Sandpiper.
Photo credit: Jean Beaufort/PDP

Research has revealed that humans possess a form of remote touch, or the ability to sense objects without direct contact, a capability previously documented only in certain animals, such as shorebirds, according to findings that are changing our understanding of the human perceptual world.

Researchers at Queen Mary University of London and University College London investigated whether humans share a similar capability to sandpipers and plovers, which use remote touch to detect prey hidden beneath sand. The findings were published in the IEEE International Conference on Development and Learning.

Participants gently moved their fingers through the sand to locate a hidden cube before physically touching it. Remarkably, the results revealed a comparable ability to that seen in shorebirds, despite humans lacking the specialised beak structures that enable this sense in birds.

“It’s the first time that remote touch has been studied in humans and it changes our conception of the perceptual world (what is called the ‘receptive field’) in living beings, including humans,” said Elisabetta Versace, Senior Lecturer in Psychology and lead of the Prepared Minds Lab at Queen Mary University of London who conceived the human experiments.
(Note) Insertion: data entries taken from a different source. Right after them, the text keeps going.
Simulation summary

Calculations on monoclinic Ce2P6Sr3U in C2/m, #12 with r²SCAN+rVV10 yield a Ce-projected spin moment magnitude from a calculation with spin-orbit coupling of 0.58 μB and a U-projected spin moment magnitude from a calculation with spin-orbit coupling of 1.31 μB.
With DFT (r2SCAN), we obtain for trigonal O6PdSb2 in P-31m, #162 a Pd-projected spin moment magnitude from a calculation with spin-orbit coupling of 1.36 μB.
Calculations on orthorhombic AgBrCl3Tl2 in Amm2, #38 with r²SCAN+rVV10 yield an Ag-projected spin moment magnitude from a calculation with spin-orbit coupling of 0.32 μB.
Calculations on triclinic Ag2F6Hg in P-1, #2 with r²SCAN+rVV10 yield an Ag-projected spin moment magnitude from a calculation with spin-orbit coupling of 0.46 μB.
Calculations on monoclinic Ag2F8Sn in C2/m, #12 with DFT (r2SCAN) yield an Ag-projected spin moment magnitude from a calculation with spin-orbit coupling of 0.54 μB.
Calculations on tetragonal AlMn2Pt9 in P4/mmm, #123 with DFT (r2SCAN) yield a Mn-projected spin moment magnitude from a calculation with spin-orbit coupling of 4.05 μB and a net spin moment μ_S from a spin-orbit calculation of 8.93 μB per formula unit.
With r²SCAN+U+rVV10, we obtain for LiTl3Co2Cl8 in P-3m1 a Co-projected spin moment magnitude from a calculation with spin-orbit coupling of 2.56 μB.
With r²SCAN+rVV10, we obtain for monoclinic Cs2KSe4U in P2/m, #10 a U-projected spin moment magnitude from a calculation with spin-orbit coupling of 1.20 μB.
Calculations on tetragonal Cl12Cs4FeSb in P4/mmm, #123 with r²SCAN+U+rVV10 yield a Fe-projected spin moment magnitude from a calculation with spin-orbit coupling of 4.08 μB.
With DFT (r2SCAN), we obtain for MnAu6Zn5 in P2/m a Mn-projected spin moment magnitude from a calculation with spin-orbit coupling of 4.18 μB.
Calculations on monoclinic FeGe3Hf3 in C2/m, #12 with DFT (r2SCAN) yield a Fe-projected spin moment magnitude from a calculation with spin-orbit coupling of 2.07 μB.
With r²SCAN+U, we obtain for monoclinic FeHfO6Sr2 in C2/m, #12 a Fe-projected spin moment magnitude from a calculation with spin-orbit coupling of 3.47 μB.
Calculations on trigonal Cl6ScTlV in P-31c, #163 with r²SCAN+U+rVV10 yield a V-projected spin moment magnitude from a calculation with spin-orbit coupling of 2.48 μB.
With DFT (r2SCAN), we obtain for tetragonal Al5Fe2Ta in I4/mmm, #139 a Fe-projected spin moment magnitude from a calculation with spin-orbit coupling of 2.13 μB.
Calculations on monoclinic AtCs2NiO6 in C2/m, #12 with r²SCAN+U yield a Ni-projected spin moment magnitude from a calculation with spin-orbit coupling of 0.96 μB.
Calculations on trigonal CrIrO6Y in P-31c, #163 with r²SCAN+U yield a Cr-projected spin moment magnitude from a calculation with spin-orbit coupling of 2.23 μB, an Ir-projected spin moment magnitude from a calculation with spin-orbit coupling of 0.95 μB and an O-projected spin moment magnitude from a calculation with spin-orbit coupling of 0.16 μB.
Calculations on trigonal Cs3F9K2Pu in P-3m1, #164 with r²SCAN+U yield a Pu-projected spin moment magnitude from a calculation with spin-orbit coupling of 3.34 μB and a net spin moment μ_S from a spin-orbit calculation of 3.84 μB per formula unit.
With r²SCAN+U, we obtain for monoclinic Ge2O7PuYb in C2, #5 an Yb-projected spin moment magnitude from a calculation with spin-orbit coupling of 0.62 μB, a Pu-projected spin moment magnitude from a calculation with spin-orbit coupling of 4.03 μB and a net spin moment μ_S from a spin-orbit calculation of 3.95 μB per formula unit.
With r²SCAN+rVV10, we obtain for Cu2UBr6 in C2/c a U-projected spin moment magnitude from a calculation with spin-orbit coupling of 1.87 μB.
Calculations on trigonal Fr2H6LiMn in P-3m1, #164 with DFT (r2SCAN) yield a Mn-projected spin moment magnitude from a calculation with spin-orbit coupling of 1.59 μB.
With DFT (r2SCAN), we obtain for tetragonal CaIr2V2 in I4/mmm, #139 a V-projected spin moment magnitude from a calculation with spin-orbit coupling of 0.87 μB.
Calculations on Ac6OsO12 in R-3 with DFT (r2SCAN) yield an Os-projected spin moment magnitude from a calculation with spin-orbit coupling of 0.86 μB and a net spin moment μ_S from a spin-orbit calculation of 1.90 μB per formula unit.
Calculations on FePt3 in Pmmn with DFT (r2SCAN) yield a Fe-projected spin moment magnitude from a calculation with spin-orbit coupling of 3.48 μB, a Pt-projected spin moment magnitude from a calculation with spin-orbit coupling of 0.37 μB and a net spin moment μ_S from a spin-orbit calculation of 4.43 μB per formula unit.
Calculations on tetragonal Cl4Tl2V in I4/mmm, #139 with r²SCAN+U+rVV10 yield a V-projected spin moment magnitude from a calculation with spin-orbit coupling of 2.45 μB.
Calculations on monoclinic CrIr2Rh6 in C2/m, #12 with DFT (r2SCAN) yield a Cr-projected spin moment magnitude from a calculation with spin-orbit coupling of 2.32 μB.
Calculations on rhombohedral Cl6CsRe in R-3, #148 with r²SCAN+rVV10 yield a Re-projected spin moment magnitude from a calculation with spin-orbit coupling of 1.20 μB and a net spin moment μ_S from a spin-orbit calculation of 1.94 μB per formula unit.
With DFT (r2SCAN), we obtain for orthorhombic Si6V2W in C222, #21 a V-projected spin moment magnitude from a calculation with spin-orbit coupling of 0.22 μB.
With DFT (r2SCAN), we obtain for tetragonal Fe2TaTi in P4/mmm, #123 a Ti-projected spin moment magnitude from a calculation with spin-orbit coupling of 0.67 μB, a Ta-projected spin moment magnitude from a calculation with spin-orbit coupling of 0.37 μB, a Fe-projected spin moment magnitude from a calculation with spin-orbit coupling of 1.42 μB and a net spin moment μ_S from a spin-orbit calculation of 1.07 μB per formula unit.
Calculations on orthorhombic Fe2SbY6 in Immm, #71 with DFT (r2SCAN) yield an Y-projected spin moment magnitude from a calculation with spin-orbit coupling of 0.19 μB and a net spin moment μ_S from a spin-orbit calculation of 1.80 μB per formula unit.
Calculations on cubic O6Ra2TaYb in Fm-3m, #225 with DFT (r2SCAN) yield an Yb-projected spin moment magnitude from a calculation with spin-orbit coupling of 0.86 μB and a net spin moment μ_S from a spin-orbit calculation of 0.91 μB per formula unit.
Calculations on monoclinic Fe2TaTe3 in P21/m, #11 with r²SCAN+rVV10 yield a Ta-projected spin moment magnitude from a calculation with spin-orbit coupling of 0.39 μB and a net spin moment μ_S from a spin-orbit calculation of 4.75 μB per formula unit.
Calculations on trigonal As2CsNpO8 in P-3, #147 with r²SCAN+U yield a Np-projected spin moment magnitude from a calculation with spin-orbit coupling of 1.74 μB and a net spin moment μ_S from a spin-orbit calculation of 1.90 μB per formula unit.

Theoretical physical threshold

By modelling the physical aspects of the phenomenon, the study found that human hands are remarkably sensitive, detecting the presence of buried objects by perceiving minute displacements in the sand surrounding them. This sensitivity approaches the theoretical physical threshold of what can be detected from mechanical “reflections” in granular material, when there is a sand movement that is “reflected” on a stable surface.

When comparing a human’s performance with a robotic tactile sensor trained using a Long Short-Term Memory algorithm, humans achieved an impressive 70.7 per cent precision within the expected detectable range. The robot could sense objects from slightly farther distances on average but often produced false positives, yielding only 40 per cent overall precision. Both humans and robots performed very close to the maximum sensitivity predicted with physical models and displacement.

“The discovery opens possibilities for designing tools and assistive technologies that extend human tactile perception. These insights could inform the development of advanced robots capable of delicate operations, for example locating archaeological artifacts without damage, or exploring sandy or granular terrains such as Martian soil or ocean floors,” said Zhengqi Chen, PhD student of Advanced Robotics Lab at Queen Mary University of London.

Remote touch allows the detection of objects buried under granular materials through subtle mechanical cues transmitted through the medium, when a moving pressure is applied nearby. Human touch is typically understood as a proximal sense, limited to what we physically touch, but the findings reveal humans can genuinely sense an object before physical contact.

The research could have applications in robotics and assistive technology, as well as helping with exploration, search and rescue and archaeology.